Jeffrey R. Holland imparted some wise marriage counsel on his Facebook page:
“Keep a sense of humor in your marriage, because you can’t survive without it. You’re going to have to laugh at some of the problems and some of your reactions and some of your spouse’s reactions.
You’re going to have to see the bright side of things. I’ve always tried to do that with Pat and she with me.
But also, in marriage, there is nothing tentative. We must sit down, buckle up, and get on the road. Do not leave yourself an escape route.
Don’t say every 20 minutes, “Well, I’m not as excited about this as I thought I’d be! This isn’t how they told me it would be.”
It’s not fair to anybody—it’s not fair to you, it’s not fair to your spouse, it’s not fair to God—for you to keep asking that question. We ask it once, in a sense, when we make the decision to marry, and then we buckle down and stay true to our eternal covenants.
It is a gospel truth that you can make the marriage you want. That’s the issue of agency. It doesn’t mean that bad days won’t come, because they will. It doesn’t mean there isn’t going to be sorrow and sadness and arguments, some highs and lows, and some things that don’t work out. That’s life.

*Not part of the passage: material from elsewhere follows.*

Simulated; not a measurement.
{"formula": "C10H8AgN3O2", "space_group": "P2/c", "property": "effective masses", "method": {"name": "r²SCAN+rVV10 without spin–orbit coupling or phonons, as the bare bands' conductivity masses, averaged over each edge's carriers at 300 K", "program": "The DFT code and BoltzTraP2 26.3.1"}, "notes": ["A carrier's mass is the harmonic mean over directions.", "The distance to the next band is the least at one k-point, among the states within 0.1 eV of the edge.", "Values are capped at 50 mₑ. A heavier mass is only rough, and the interpolation's noise can make it far too light.", "Coordinates of k are in the reciprocal axes of the conventional cell.", "The remaining notes are on the crystal's structure and ground state.", "r²SCAN+rVV10 puts Cu's and Ag's filled d levels too high, so such a compound's gap is typically 0.6 to 1.1 eV too narrow, and can close."], "caution": "Some of these results are doubtful; see the notes after them.", "structure": {"cell": {"a": 7.337, "b": 5.896, "c": 11.47, "beta": 108.52}, "sites": [["Ag", "2e", 0, -0.0019, 0.25], ["C", "4g", 0.203, 0.1611, 0.5165], ["C", "4g", 0.3008, 0.2002, 0.9903], ["C", "4g", 0.3212, 0.1676, 0.6376], ["C", "4g", 0.4229, 0.2086, 0.1102], ["C", "4g", 0.4354, 0.0208, 0.1862], ["O", "4g", 0.1419, 0.4092, 0.2448], ["N", "2e", 0, 0.5224, 0.25], ["N", "4g", 0.1922, 0.0187, 0.9434], ["H", "4g", 0.1111, 0.3036, 0.4759], ["H", "4g", 0.2882, 0.3424, 0.9281], ["H", "4g", 0.3186, 0.3163, 0.6929], ["H", "4g", 0.5122, 0.3562, 0.1435]], "relaxed_in": "r²SCAN+rVV10", "starting_structure": "a measured one from the Crystallography Open Database"}, "values": {"electron_mass_mₑ": 3.7, "electron_masses_by_direction_mₑ": {"at 3° from c": 2.3, "along b": 3.9, "at 3° from the normal to the bc plane": 8.2}, "electron_density_of_states_mass_mₑ": 4.2, "effective_density_of_conduction_states_at_300_K_per_cm3": 2.2e+20, "conduction_bottom_at": "zone-boundary point k = (0.5, 0.5, 0)", "distance_to_the_next_conduction_band_eV": 0.05, "hole_mass_mₑ": 2.3, "hole_masses_by_direction_mₑ": {"along b": 0.82, "at 8° from c": 10, "at 8° from the normal to the bc plane": "over 50"}, "hole_density_of_states_mass_mₑ": 4.5, "effective_density_of_valence_states_at_300_K_per_cm3": 2.4e+20, "valence_top_at": "zone-boundary point k = (0.5, 0, 0)", "distance_to_the_next_valence_band_eV": 0.0}, "ground_state": {"method": "r²SCAN+rVV10", "program": "dft", "energy_above_hull_meV_per_atom": 364, "magnetic_order": "none"}, "notes_on_the_results": {"notes": ["Holes, whose edge lies at the zone-boundary point k = (0.5, 0, 0): 0.82 mₑ along b, 10.2 at 8° from c and 57 at 8° from the normal to the bc plane, with a harmonic mean of 2.25. Their density-of-states mass, with all bands and valleys, is 4.52 mₑ. At the edge's own wavevector, the next band lies 0.10 eV lower. Among the states within 0.1 eV of the edge, that vertical distance falls to zero.", "The gap of these bands, 1.04 eV, is well under HSE06's with spin–orbit coupling, 2.16, so their edges may be other states than the real ones, or have other shapes.", "The remaining notes are on the crystal's structure and ground state.", "Its volume ends 5% smaller than in the measured structure from which it began. The calculation leaves out thermal and zero-point expansion."], "on_the_method": {"known_error": "We have no test on bands as narrow as its electrons', whose masses depend strongly on the functional, and whose real carriers often hop as small polarons."}}, "run_times": {"this_property": ["r²SCAN+rVV10 single point with band energies, 6 runs (48 atoms, 24 k-points): from 11 s (bands at 39 k-points) to 46 s (bands at 320 k-points) on 16 vCPUs (AMD EPYC), summing to 3.2 min.", "BoltzTraP2, band interpolation and Boltzmann transport (48 atoms, 4 bands, 647 irreducible k-points): 16 s on 4 vCPUs (Intel Xeon).", "Together these used 53 vCPU-minutes."]}}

I would not want anyone to misinterpret what I’m saying—I realize there may be an abusive or violent situation giving a legitimate reason to get out of a marriage. When there is a legitimate exception, you’ll know, your priesthood leaders will know, and God will know.
It is a gospel truth that you can make the marriage you want.
But the rule is, you work and pray and serve and love and laugh and forgive and hang in there. That’s the rule. You can make the marriage you want. That is a gospel truth.”